Why Do We Call It 'Swag'?
It shows up at awards shows and sporting events: swag. Not just the swag that refers to free promotional items given to attendees, but also the swag that refers to stylish confidence.
The freebie swag, sometimes also spelled schwag, dates back to the 1960s and was used to describe promotional items. According to our files, early swag was everything from promotional records sent to radio stations to free slippers for airline passengers. In short order, this particular meaning of swag broadened and soon referred to anything given to an attendee of an event (such as a conference) as a promotional stunt.
This swag didn't gain much use until the 1990s, but it also didn't appear out of thin air. The newer meanings were based on an older, more established meaning that referred to goods acquired by unlawful means:
Silverware in those days was the choicest swag known to burglars... —Willamette Farmer [Oregon], 14 October 1898
It's likely that the "loot" sense of swag came into English from thieves' cant. We have 17th-century evidence of a number of phrases from the underworld that use this sense of swag, like swag-shop (a shop selling goods) and rum swag (full of rich goods). Modern swag, however, isn't stolen but given freely. We've entered this "promotional items" sense of swag into our Unabridged Dictionary.
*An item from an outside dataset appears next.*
"RPBE": [-0.25, 1.25, 0.3, 2.5, 4.2], "bonds_at_the_saddle": "C–H 1.75 Å", "log10_prefactor": 13.6}, {"step": "(Cp)* + H* → CpH*", "times": "31", "values": "as above"}, {"step": "CpH* → CpH(g)", "times": "31", "values": "as above"}, {"step": "Cl* + H* → HCl*", "times": "48", "rev-vdW-DF2": [1.38, 1.63, -3.2, -0.4, 1.7], "r²SCAN+rVV10": [1.62, 1.89, -6.0, -2.6, -0.3], "optB88-vdW": [1.44, 1.69, -3.9, -0.9, 1.2], "RPBE": [1.24, 1.66, -3.6, -0.6, 1.4], "bonds_at_the_saddle": "Cl–H 1.53 Å", "log10_prefactor": 14.0}, {"step": "HCl* → HCl(g)", "times": "48", "rev-vdW-DF2": [0.2, 0.2, 12.0, 12.2, 12.3], "r²SCAN+rVV10": [0.2, 0.2, 12.0, 12.2, 12.3], "optB88-vdW": [0.23, 0.23, 11.7, 11.9, 12.1], "RPBE": [-0.01, 0.0, 13.0, 13.1, 13.1], "log10_prefactor": 13.9}, {"step": "Ni* → Ni(s)", "times": "7", "values": "as above"}, {"step": "Ni(s) + Si* → NiSi(s)", "times": "7", "reaction_energy_eV": {"rev-vdW-DF2": -1.08, "r²SCAN+rVV10": -1.17, "optB88-vdW": -0.95, "RPBE": -0.95}}, {"step": "31/19 NiSi(s) → 1/19 Ni31Si12(s) + Si*", "times": "4.29", "reaction_energy_eV": {"rev-vdW-DF2": 0.63, "r²SCAN+rVV10": 0.71, "optB88-vdW": 0.53, "RPBE": 0.49}}]}]}, "competing_reactions": {"fastest_steps_of_each_reactant_and_ligand": {"NiCp2*": [{"step": "NiCp2* → NiCp2(g)", "rev-vdW-DF2": [1.22, 1.22, 6.4, 8.5, 10.0], "r²SCAN+rVV10": [1.02, 1.02, 8.5, 10.2, 11.4], "optB88-vdW": [1.25, 1.25, 6.1, 8.3, 9.8], "RPBE": [0.12, 0.12, 13.0, 13.1, 13.1], "log10_prefactor": 19.2}, {"step": "NiCp2* → Ni(Cp)* + (Cp)*", "values": "as above"}, {"step": "NiCp2* + H* → Ni(Cp)* + CpH*", "note": "Its top isn't a converged saddle, but is held where a learned potential's was.", "rev-vdW-DF2": [-2.23, 0.64, 6.7, 7.9, 8.7], "r²SCAN+rVV10": [-2.25, 0.55, 7.5, 8.6, 9.3], "optB88-vdW": [-2.19, 0.62, 6.8, 8.0, 8.8], "RPBE": [-1.62, 0.61, 7.0, 8.1, 8.9], "log10_prefactor": 13.5}], "SiCl4*": [{"step": "SiCl4* → SiCl4(g)", "rev-vdW-DF2": [0.4, 0.4, 12.0, 12.6, 12.9], "r²SCAN+rVV10": [0.42, 0.42, 11.8, 12.4, 12.8], "optB88-vdW": [0.52, 0.52, 10.8, 11.6, 12.1], "RPBE": [-0.23, 0.0, 13.0, 13.1, 13.1], "log10_prefactor": 16.1}, {"step": "SiCl4* → SiCl3* + Cl*", "values": "as above"}], "H2*": [{"step": "H2* → H2(g)", "rev-vdW-DF2": [0.05, 0.05, 11.3, 11.2, 11.1], "r²SCAN+rVV10": [0.04, 0.04, 11.4, 11.3, 11.2], "optB88-vdW": [0.06, 0.06, 11.1, 11.1, 11.0], "RPBE": [-0.02, 0.0, 12.0, 11.8, 11.6], "log10_prefactor": 11.6}, {"step": "H2* → 2 H*", "values": "as above"}], "(Cp)*": [{"step": "(Cp)* → cyclo[CCHCHCHCH]* + H*", "rev-vdW-DF2": [0.08, 1.33, -0.6, 1.6, 3.2], "r²SCAN+rVV10": [-0.07, 1.25, 0.2, 2.3, 3.7], "optB88-vdW": [0.13, 1.44, -1.8, 0.6, 2.3], "RPBE": [0.25, 1.5, -2.4, 0.1, 1.9], "bonds_at_the_saddle": "C–H 1.75 Å", "log10_prefactor": 13.3}, {"step": "(Cp)* → CHCHCHCHCH*", "rev-vdW-DF2": [0.44, 1.66, -4.8, -1.9, 0.2], "r²SCAN+rVV10": [0.29, 1.63, -4.4, -1.5, 0.5], "optB88-vdW": [0.39, 1.69, -5.1, -2.1, 0.0], "RPBE": [0.52, 1.88, -7.1, -3.8, -1.4], "bonds_at_the_saddle": "C–C 2.45 Å", "log10_prefactor": 12.8}]}, "the_precursor_alone": {"about": "One dose and purge of the precursor on the clean face at 400 °C, in rev-vdW-DF2's simulation.", "gases_given_off_less_taken_up_per_nm2": {"NiCp2(g)": -3.9, "CpH(g)": 3.9, "C2H2(g)": 0.039}, "left_on_each_nm2": {"cyclo[CCHCHCHCH]*": 3.9, "Si*": 0.91}, "one_of_its_routes": "NiSi2(s) + NiCp2(g) → 2 NiSi(s) + CpH(g) + cyclo[CCHCHCHCH]*", "steps": [{"step": "NiCp2(g) → NiCp2*", "values": "as above"}, {"step": "NiCp2* → Ni(Cp)* + (Cp)*", "values": "as above"}, {"step": "Ni(Cp)* → Ni* + (Cp)*", "rev-vdW-DF2": [0.28, 0.51, 7.8, 8.8, 9.4], "r²SCAN+rVV10": [0.31, 0.62, 6.7, 7.8, 8.6], "optB88-vdW": [0.23, 0.49, 8.0, 8.9, 9.5], "RPBE": [0.17, 0.51, 7.9, 8.8, 9.4], "bonds_at_the_saddle": "Ni–C 2.39 Å", "log10_prefactor": 13.2}, {"step": "(Cp)* → cyclo[CCHCHCHCH]* + H*", "values": "as above"}, {"step": "(Cp)* + H* → CpH*", "values": "as above"}, {"step": "CpH* → CpH(g)", "values": "as above"}, {"step": "Ni* → Ni(s)", "values": "as above"}, {"step": "NiSi2(s) → NiSi(s) + Si*", "times": "2", "reaction_energy_eV": {"rev-vdW-DF2": 0.1, "r²SCAN+rVV10": 0.3, "optB88-vdW": -0.01, "RPBE": 0.04}}, {"step": "1/2 Ni(s) + Si* → 1/2 NiSi2(s)", "times": "2", "reaction_energy_eV": {"rev-vdW-DF2": -0.59, "r²SCAN+rVV10": -0.73, "optB88-vdW": -0.47, "RPBE": -0.49}}]}, "by_thermodynamics": {"about": "Each reactant's most favourable overall reaction by itself or with the film, whatever its rate, among the calculated solids and this network's gases, by rev-vdW-DF2's free energy at 300 °C.", "NiCp2": {"reaction": "11 NiSi2(s) + NiCp2(g) → 12 NiSi(s) + 10 SiC(s) + 5 H2(g)", "electronic energy, and free energy at 200, 300 and 400 °C with each gas at 1 bar, in eV": {"rev-vdW-DF2": [-9.25, -11.6, -11.86, -12.13], "r²SCAN+rVV10": [-8.64, -10.99, -11.25, -11.52], "optB88-vdW": [-10.28, -12.62, -12.89, -13.16], "RPBE": [-5.39, -7.73, -7.99, -8.26]}, "agreement": "The functionals agree on the sign at 300 °C, where they differ by up to 4.90 eV, or 45% of its mean size."}, "SiCl4": "none", "H2": "none"}, "decomposition_in_the_gas": 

of −1, it has 4 Si at 2.19 to 2.64 Å, where C had 4 Si at 1.89 Å, and 2 Si atoms have moved 0.7 Å away from the defect's site.", "The defect's own relaxation in DD-RSH-CAM gained 0.00 eV at +3, 0.01 eV at +2, 0.01 eV at +1, 0.02 eV at 0 and 0.00 eV at −1. With self-interaction taken out, the study in r²SCAN traps an electron 1.48 eV from the conduction-band bottom, at a charge of +2. Methods can differ by half an eV or more on such a carrier, even on one structure.", "At a charge of +2 the defect can capture a hole from the valence-band top, which frees 1.91 eV. The atoms then move, by 1.1 amu^½ Å in mass-weighted distance, and give 0.40 eV to phonons, so the emission peaks at 1.51 eV. Of that relaxation, 0.05 eV is the correction for the cell's size, mostly for the ions' polarisation beyond it. The motion and its forces are only those within the cell. By the forces that set off that motion, the phonons' mean energy is 71 meV, and so the Huang–Rhys factor is 5.7. That makes the band 0.40 eV wide at half its height in the cold, and 0.42 eV at 300 K. The two states' parabolas cross 1.4 eV up, which is the classical barrier to capture without light. Any error in DD-RSH-CAM's gap passes into these energies. Stiff modes rule the phonons' mean energy, so the Huang–Rhys factor is a lower bound. This hybrid's light, as it's calculated here, wasn't checked against measurement."]}, "run_times": ["HSE06 single point, with a search for lower states, in our DFT code (96 atoms): 147 s on 8 vCPUs (AMD EPYC).", "HSE06 relaxation, with a search for lower states, in our DFT code (96 atoms): 65 s on 8 vCPUs (AMD EPYC).", "HSE06 band edges of the host in our DFT code (8 atoms): 6 s on 16 vCPUs (AMD EPYC).", "HSE06 relaxation, with a search for lower states, in our DFT code, 7 runs (96 atoms): 12 to 34 s each on one H200.", "DD-RSH-CAM single point, with a search for lower states, in our DFT code (96 atoms): 237 s on 8 vCPUs (AMD EPYC).", "DD-RSH-CAM relaxation, with a search for lower states, in our DFT code (96 atoms): 75 s on 8 vCPUs (AMD EPYC).", "DD-RSH-CAM band edges of the host in our DFT code (8 atoms): 7 s on 16 vCPUs (AMD EPYC).", "DD-RSH-CAM relaxation, with a search for lower states, in our DFT code, 7 runs (96 atoms): 21 to 46 s each on one H200.", "HSE06 single point, with a search for lower states, in our DFT code (96 atoms): 8 s on one H200.", "DD-RSH-CAM single point, with a search for lower states, in our DFT code (96 atoms): 10 s on one H200.", "HSE06 single point of a reference in our DFT code, 2 runs (2 to 4 atoms): 5 to 16 s each on 8 vCPUs (AMD EPYC).", "r²SCAN single point, with a search for lower states, in our DFT code, 5 runs (96 atoms): 37 to 150 s each on 8 vCPUs (AMD EPYC).", "r²SCAN single point of a reference in our DFT code, 2 runs (2 to 4 atoms): 3 to 4 s each on 8 vCPUs (AMD EPYC).", "G₀W₀ of the host in our DFT code (8 atoms): 7 s on 16 vCPUs (AMD EPYC).", "G₀W₀ of a doped supercell in our DFT code (96 atoms): 36 s on 16 vCPUs (AMD EPYC)."]}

What about the other swag? That's a slang word that refers to stylish confidence. It shows up in songs ("Check out my swag, yo / I walk like a ballplayer"—Jay Z) and social media hashtags, but this word derives from swagger, not from stolen goods. And though it sounds newer than the "free stuff" swag, this swag is actually older. We can trace it back to 1640, where it's used to refer to "hansom swag fellowes."